This study aims to investigate how carbon risk (CR), as an institutional pressure, shapes the resilience of manufacturing firms in China within the broader context of the nation’s “dual carbon” goals. It conceptualizes environmental regulations as institutional mechanisms that moderate the relationship between CR and organizational resilience.
Drawing on organizational theory, the study interprets command-and-control regulation as a coercive mechanism and market-based regulations (MBRs) as a normative mechanism. Empirical analysis is conducted to examine how these mechanisms influence firms’ resistance and recovery dimensions of resilience under CR.
The results reveal that CR significantly weakens organizational resilience by constraining firms’ capacities for resistance and recovery. However, environmental regulations mitigate these adverse effects through distinct mechanisms. CAC regulation, as a coercive institutional force, compels firms to restructure processes and adopt low-carbon technologies, while MBR, as a normative and resource-allocation mechanism, alleviates financial strain and stimulates adaptive innovation. Furthermore, the impact of CR on corporate organizational resilience is not homogeneous but exhibits high context-dependence. Its mechanism and intensity demonstrate systematic heterogeneity across four key dimensions: industry pollution intensity, organizational life cycle stage, firm ownership type and geographic region. These variations collectively demonstrate that the shaping of micro-level firm behavior and performance by external institutional pressure is deeply embedded within the complex context formed by the meso-level industry structure, micro-level organizational characteristics and macro-level institutional environment.

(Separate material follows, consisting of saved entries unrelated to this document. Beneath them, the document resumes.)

Miller indices refer to the conventional cell with roughly a = 7.3 Å, b = 12.6 Å, c = 18.3 Å, beta = 114.0°. A slab's termination, or an adsorbate's site, needn't be the most stable one. Unless it was free, the lattice is the bulk crystal's, which may come from another functional.

A (110) slab (4 B, 12 Cs, 8 Ga, 16 S and 8 Te atoms), relaxed in r2SCAN+rVV10:
48
Lattice="7.3079 0 0 -3.2738 17.9224 0 0 0 26.7747" pbc="T T F"
Cs 1.922 11.732 8.285
Te 0.754 0.155 8.559
Cs 3.07 4.855 8.555
S -1.896 12.346 8.741
S -0.559 5.472 8.875
Cs 1.073 17.007 9.328
Te 3.834 8.462 9.552
Ga -1.246 7.22 10.131
Ga 5.324 10.551 10.13
S 3.18 14.394 10.057
S 5.303 2.919 10.321
B 4.842 13.361 10.306
Ga -2.79 16.217 10.414
Ga -0.112 1.69 10.503
B -0.787 4.462 10.524
Te 0.255 9.323 10.678
S -1.135 14.723 10.801
S 0.94 3.633 11.069
S 4.551 12.011 11.713
S 5.843 5.728 11.854
Te 3.649 17.783 12.361
Cs 1.025 12.596 12.545
Cs 2.146 6.537 12.745
Cs 3.132 1.421 12.769
Cs 5.478 9.371 14.03
Cs 4.492 14.487 14.006
Cs 6.599 3.313 14.229
Te 0.701 16.048 14.414
S 1.781 10.181 14.921
S 3.073 3.897 15.062
S -0.624 12.275 15.705
S 1.451 1.185 15.974
Te 0.06 6.585 16.097
B 1.103 11.447 16.25
Ga 0.428 14.218 16.272
Ga -0.168 17.613 16.361
B 2.782 2.547 16.469
S 2.321 12.989 16.453
Ga 2.3 5.358 16.645
Ga 1.562 8.688 16.644
S 4.443 1.514 16.718
Te 3.79 7.446 17.223
Cs 3.277 16.824 17.447
S 0.875 10.436 17.899
S 2.212 3.562 18.034
Cs 4.553 11.053 18.22
Te -0.438 15.753 18.216
Cs 5.702 4.176 18.49

A (11-2) slab (4 B, 12 Cs, 8 Ga, 16 S and 8 Te atoms), relaxed in r2SCAN+rVV10 with the first 20 atoms held:
48
Lattice="7.3079 0 0 -3.4027 18.3068 0 0 0 28.0537" pbc="T T F"
Cs 2.908 7.282 11.987
S -0.68 8.074 12.072
Ga 3.868 1.09 12.234
Ga -1.416 10.228 12.196
Te 2.914 3.512 12.569
S -0.702 17.648 13.117
S 5.64 0.348 13.425
Cs -1.989 14.419 13.542
S 1.664 15.459 13.628
B -0.944 8.104 14.025
B 1.002 17.259 14.029
S -1.606 9.904 14.425
Cs 2.047 10.945 14.512
S 5.128 6.709 14.629
S 0.76 7.715 14.937
Te 0.546 3.545 15.485
Ga -0.407 5.967 15.82
Ga 1.474 15.136 15.858
S 0.738 17.289 15.982
Cs -2.85 18.081 16.067
S 2.592 7.724 8.439
Cs -0.984 8.204 8.551
B 2.846 6.034 8.818
S 1.511 4.743 9.047
S 4.536 5.323 9.222
Te 4.117 1.15 9.595
Ga 3.254 3.602 9.969
S -2.734 14.947 9.982
Cs 0.922 15.625 10.256
Ga -2.246 12.913 10.378
Cs 0.485 0.115 10.581
Te 3.654 10.866 10.95
Te 0.098 12.067 11.058
Cs -0.736 4.582 11.95
Cs 4.197 2.474 16.103
Te -0.04 13.297 16.995
Te 3.712 14.498 17.103
Cs 2.976 6.941 17.473
Ga 2.304 12.45 17.676
Cs -0.865 9.738 17.797
Ga 0.206 3.454 18.085
S 2.792 10.416 18.072
Te -0.657 5.907 18.458
S 6.232 1.733 18.832
S 1.949 2.314 19.006
B 0.615 1.023 19.235
Cs 1.042 17.16 19.503
S -2.534 17.639 19.614

A (10-2) slab (8 B, 24 Cs, 16 Ga, 32 S and 16 Te atoms), relaxed in r2SCAN+rVV10:
96
Lattice="12.6949 0 0 0 18.7187 0 0 0 29.7955" pbc="T T F"
S 7.233 1.387 8.329
S 5.462 10.746 8.329
Cs 9.128 4.258 8.542
Cs 3.567 13.618 8.542
Te 4.882 6.495 8.816
Te 7.813 15.854 8.816
Ga 6.043 8.795 8.874
Ga 6.652 18.154 8.874
S 12.198 5.079 9.781
S 0.497 14.438 9.781
Cs 4.405 2.799 10.005
Cs 8.29 12.158 10.005
S 11.428 2.009 10.328
S 1.267 11.368 10.328
B 12.496 3.523 10.523
Te 8.002 8.341 10.482
B 0.199 12.882 10.523
Te 4.693 17.7 10.482
Ga 6.398 6.325 10.975
Ga 6.297 15.684 10.975
Cs 2.012 6.643 11.516
Cs 10.683 16.002 11.516
S 7.423 4.387 11.585
S 5.272 13.747 11.585
S 1.194 3.217 11.754
S 11.501 12.577 11.754
Cs 8.08 1.056 11.882
Cs 4.615 10.416 11.882
Ga 0.025 1.263 12.059
Ga 12.67 10.622 12.059
Te 11.341 8.409 12.244
Te 1.354 17.768 12.244
S 5.321 6.213 12.977
S 7.374 15.572 12.977
B 6.321 4.543 13.21
B 6.374 13.902 13.21
Cs 10.777 4.764 13.275
Cs 1.918 14.123 13.275
S 5.143 2.985 13.441
S 7.552 12.344 13.441
Te 11.237 1.066 14.194
Te 1.457 10.426 14.194
Cs 8.17 8.06 14.517
Ga 0.008 8.245 14.467
Cs 4.525 17.419 14.517
Ga 12.687 17.605 14.467
S 7.448 4.58 14.817
S 5.247 13.939 14.817
S 1.101 6.304 14.978
S 11.594 15.664 14.978
Ga 6.355 2.639 15.328
Cs 1.822 2.824 15.279
Ga 6.34 11.998 15.328
Cs 10.872 12.183 15.279
Te 7.805 0.458 15.602
Te 4.89 9.818 15.602
S 11.491 7.899 16.354
S 1.204 17.258 16.354
Cs 4.43 6.12 16.521
Cs 8.265 15.48 16.521
B 12.668 6.341 16.585
B 0.027 15.7 16.585
S 11.668 4.671 16.818
S 1.027 14.031 16.818
Te 4.994 2.475 17.552
Te 7.701 11.834 17.552
Ga 6.322 0.262 17.737
Ga 6.373 9.621 17.737
Cs 10.962 0.468 17.914
Cs 1.733 9.828 17.914
S 7.541 7.667 18.041
S 5.154 17.026 18.041
S 1.075 6.497 18.211
S 11.62 15.856 18.211
Cs 8.359 4.241 18.279
Cs 4.336 13.6 18.279
Ga 0.051 4.559 18.82
Ga 12.644 13.918 18.82
Te 1.655 2.543 19.314
B 6.149 7.361 19.273
Te 11.04 11.902 19.314
B 6.546 16.72 19.273
S 5.081 8.875 19.467
S 7.614 18.235 19.467
Cs 10.752 8.085 19.791
Cs 1.943 17.445 19.791
S 5.85 5.805 20.015
S 6.844 15.165 20.015
Ga 12.39 2.089 20.921
Ga 0.305 11.448 20.921
Te 11.23 4.389 20.979
Te 1.465 13.748 20.979
Cs 2.78 6.626 21.253
Cs 9.914 15.985 21.253
S 11.809 0.138 21.467
S 0.886 9.497 21.467

A (11-3) slab (6 B, 18 Cs, 12 Ga, 24 S and 12 Te atoms), relaxed in r2SCAN+rVV10:
72
Lattice="7.3079 0 0 0.1868 21.4671 0 0 0 33.4871" pbc="T T F"
Te 0.88 19.855 8.128
Cs 4.551 19.185 9.31
Cs 1.008 16.115 9.713
S 4.567 15.658 9.837
Cs 6.102 8.781 10.253
S 2.315 8.229 10.419
Ga 0.884 19.97 10.546
Ga 4.972 13.761 10.723
B 2.667 6.696 11.191
Te 3.554 11.816 11.58
Te 7.306 13.064 11.555
S 1.43 5.384 11.684
S 4.394 6.242 11.77
S 6.718 19.295 12.092
S 2.435 20.056 12.13
Ga 3.234 4.61 12.839
Te 4.319 2.233 12.948
Ga 5.725 11.576 13.056
S 1.585 17.114 13.146
B 1.087 19.006 13.104
Cs 5.381 16.279 13.33
S 6.447 9.543 13.768
Cs 2.75 8.777 13.946
Cs 0.684 1.48 14
Cs 6.498 6.082 14.525
Cs 4.646 20.336 14.895
Cs 1.932 13.081 15.021
S 0.878 19.586 14.951
S 5.505 12.119 15.246
Te 2.856 5.03 15.402
Ga 1.495 17.441 15.384
Ga 4.024 2.704 15.53
B 6.18 10.301 15.566
S 0.563 10.283 16.573
S 4.936 9.241 16.655
Te 3.73 17.083 16.664
S 5.833 2.308 16.832
Te 7.226 15.933 16.823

This study advances organizational theory by reconceptualizing CR as an institutional pressure and firm resilience as an adaptive capability, showing how external institutional environments shape firms’ resistance and recovery capacities. The study develops a multidimensional framework of environmental regulation, distinguishing coercive (CAC) and normative (MB) mechanisms, and demonstrates how these forces reshape organizational responses to CR. The findings also reveal significant contextual heterogeneity in resilience, indicating that the effects of CR vary across firms with different pollution intensities, life-cycle stages, ownership types and geographic regions. These insights enrich theoretical understanding by integrating institutional pressure, adaptation and contingency perspectives, thereby extending resilience research into the domain of environmental uncertainty.